STILL Reading:  The Amazing Adventures of Kavalier and Clay by Michael Chabon.  I have no excuse as to why this book is taking me so long to read!  I am really liking it, and even considered whether it could be considered a modern classic.  But if it is taking me this long, how long would it take a distracted high school student?

Wednesday, September 11, 2013

Weighed Down

Given a real life murder, with a question as to whether the person executed for the crime actually committed it, combined with a modern day love polygon, what could go wrong?  Sadly, more than you might think.

The Weight of Water by Anita Shreve is the story of Jean, a woman who is doing a photo shoot on the island of Smuttynose, off the coast of New Hampshire.  What intrigues Jean and her editor about Smuttynose are the murders that were committed there in 1873.  At that time, according to Shreve, only one family lived on Smuttynose, but the family included quite a few people.  The house belonged to Maren and her husband, John, but John's brother, Maren's brother, Maren's sister and her sister in law were all living in the same very small home. 

Shreve cleverly mirrors the tight quarters of the house in modern times by having Jean, her husband, her daughter, her brother in law, and his new girlfriend visit the island on a 41 foot sailboat, where they stayed for the duration of their trip.

In 1873, Maren's sister and sister in law were killed one night while the men were off the island.  Maren escaped by hiding in the rocks near the ocean.  A man who had stayed with the family as a lodger was accused of the crime, and was executed despite proclaiming his innocence.  Shreve takes some liberties with recreating the crime, which I'll discuss more on my Spoilers Page, because I'm a little critical of her choices, but don't want to spoil the story for anyone who is still interested.

Meanwhile, on the boat, Jean begins to suspect that her brother in law's girlfriend may have more of a connection to her husband than anyone has revealed to her.

All told, this should make a great story.  For some reason, it didn't.  I listened to the book in audio form, and as much as I sometimes rave about how the reader makes the book, this time I have to wonder if the reader didn't do the book a disservice.  The story is told primarily through the voices of Maren and Jean.  Maren uses very stilted language because she is supposed to be a Norwegian immigrant in the 19th century.  It is less clear why Shreve chose to give Jean such a pretentious voice.  Maybe it is that she is married to a poet, and wants to appear to be highly educated at every opportunity.  I think that if Jean had used a more conversational or friendly tone, the story might have been more interesting, and Jean would have been more sympathetic. As it is, Jean and Maren are very similar in the lack of empathy that the reader feels for them.
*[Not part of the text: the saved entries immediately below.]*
MnRu4Pb3 (I4/mmm) was studied in DFT (PBEsol), where its net spin moment equals 0.00 μ_B/atom.

RaVSeO6 (P312) (at 6 GPa) was studied in DFT (PBEsol), where its calculated electronic band gap equals 0.00 eV.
## orthorhombic Sr<sub>6</sub>MgAg<sub>2</sub> (Immm)
r2SCAN results
magnetization: 0.022 T
degree of spin polarisation at the Fermi energy: 3 %

## tetragonal NbAgAu<sub>2</sub> (P4/mmm)
r2SCAN results
volume-normalized absorption cross section of a small nanosphere in water (400–700 nm): 21 μm²/μm³
volume-normalized absorption cross section of a small nanosphere in water (700–1350 nm): 4.0 μm²/μm³

## tetragonal KEuCu<sub>2</sub>F<sub>8</sub> (I422)
r2SCAN+U results
energy above the convex hull: 18 meV atom⁻¹
density: 4.68 g/cm3

## CaGd2O4 (Cmcm)
HSE06 results
calculated smallest valence-to-conduction band separation at the same k-point: 4.55 eV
Simulation summary

alpha-arsenic(III) telluride, ε_biax = +2% in the (001) plane, all other strains zero | PET-MAD-S 1.6+D3(BJ) (machine-learned potential) | strain energy: 3.747 meV/atom | mean biaxial stress (tension positive): 0.973 GPa
zinc-blende InSb (F-43m), +3% biaxial strain in the (111) plane | DFT (PBEsol) | strain energy: 15.99 meV/atom | mean biaxial stress (tension positive): 2.385 GPa
hcp Co (P63/mmc), +2% uniaxial strain along [1-100] | PET-OMat-S (machine-learned potential) | strain energy: 3.139 meV/atom | uniaxial stress (+ tensile, − compressive): 4.593 GPa
RbKLi2Se2 (P4mm), (110) biaxial strain, ε = +1.5% | DFT (PBEsol) | strain energy: 1.671 meV/atom | mean biaxial stress (tension positive): 0.755 GPa
RhAsSe (P213), (111) biaxial strain, ε = +1.5% | PET-OMAD-S (machine-learned potential) | strain energy: 5.575 meV/atom | mean biaxial stress (tension positive): 3.298 GPa
Ti4MoWAl6 (C2/m), +1.6% uniaxial strain along [010], other dimensions held | PET-OMat-S (machine-learned potential) | strain energy: 2.628 meV/atom | uniaxial stress (+ tensile, − compressive): 3.274 GPa
bismuth oxytelluride (I4/mmm), ε_[001] = +1%, uniaxial | r2SCAN meta-GGA | strain energy: 0.564 meV/atom | uniaxial stress (+ tensile, − compressive): 0.860 GPa
InAl2B2N5 (Imm2), ε_[001] = -1.5%, uniaxial | MACE-MPA-0+D3(BJ) (machine-learned potential) | strain energy: 1.826 meV/atom | uniaxial stress (+ tensile, − compressive): -4.143 GPa
NaMgBN2 (I-4m2), ε_[001] = -0.75%, uniaxial | SevenNet-l3i5 (machine-learned potential) | strain energy: 0.161 meV/atom | uniaxial stress (+ tensile, − compressive): -0.451 GPa
Ga2Al3PSb4 (R3m), +4.5% shear strain between [0001] and [11-20] | r2SCAN+D4 | strain energy: 5.455 meV/atom | shear stress component: 1.438 GPa
trizirconium tetranitride (R-3m), ε_biax = +1.6% in the (0001) plane, all other strains zero | PET-OMAD-S (machine-learned potential) | strain energy: 10.90 meV/atom | mean biaxial stress (tension positive): 8.450 GPa
CdZn4S3Te2 (R3m), (11-20) biaxial strain, ε = -1.5% | DFT (PBEsol) | strain energy: 3.518 meV/atom | mean biaxial stress (tension positive): -1.575 GPa
CdMgSTe (Pmm2), -0.75% biaxial strain in the (100) plane | TM | strain energy: 0.723 meV/atom | mean biaxial stress (tension positive): -0.500 GPa
zinc-blende mercury(II) telluride, (110) biaxial strain, ε = +0.5% | r2SCAN+D3(BJ)+SOC | strain energy: 0.352 meV/atom | mean biaxial stress (tension positive): 0.332 GPa
delafossite silver aluminium oxide (R-3m), +1.5% shear deformation between [0001] and [11-20] | SG4 | strain energy: 0.140 meV/atom | shear stress component: 0.256 GPa
K3TaSeTe3 (R3m), +1.6% uniaxial strain along [1-100] | r2SCAN meta-GGA | strain energy: -0.147 meV/atom | uniaxial stress (+ tensile, − compressive): -0.065 GPa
Computed values

SOGGA predicts that the (0 0 1) YNi$_4$As$_2$ surface (space group #136) (7.5 Å thick layer) has an electron work function of 4.28 eV.

HSEsol gives the (11$\bar{2}$0) KLi$_2$AcBi$_2$ surface (space group #164) (9.8 Å thick layer) an ionization energy of 3.72 eV.

DFT-LDA predicts that the (1 0 0) Sc$_3$Se$_2$S surface (space group #71) (7.5 Å thick layer) has an electron work function of 3.54 eV.

BEEF-vdW gives a (100)-oriented slab of ScNiSn (~10 Å thick) an electron work function of 4.43 eV.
DFT results

NbWB2 (Amm2), (010) face, 4.8 Å thin film | GGA-PBE (remark: doubtful: it includes the strain energy of another functional's geometry) | surface energy 3.86 J m-2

Well, I can't love them all.  At least that's one more off my list for the Off the Shelf Challenge.

In Other News, the Man Booker Shortlist was announced yesterday.  The Testament of Mary by Colm Toibin is still in the running!

Next Up On CD:  Things Fall Apart by Chinua Achebe

Still Reading:  The Amazing Adventures of Kavalier and Clay by Michael Chabon.  I am really liking this book, and it's crazy that it is taking me so long to read it.  I'm torn between wanting to rush to see what happens next, and wanting to slow down and make it last longer.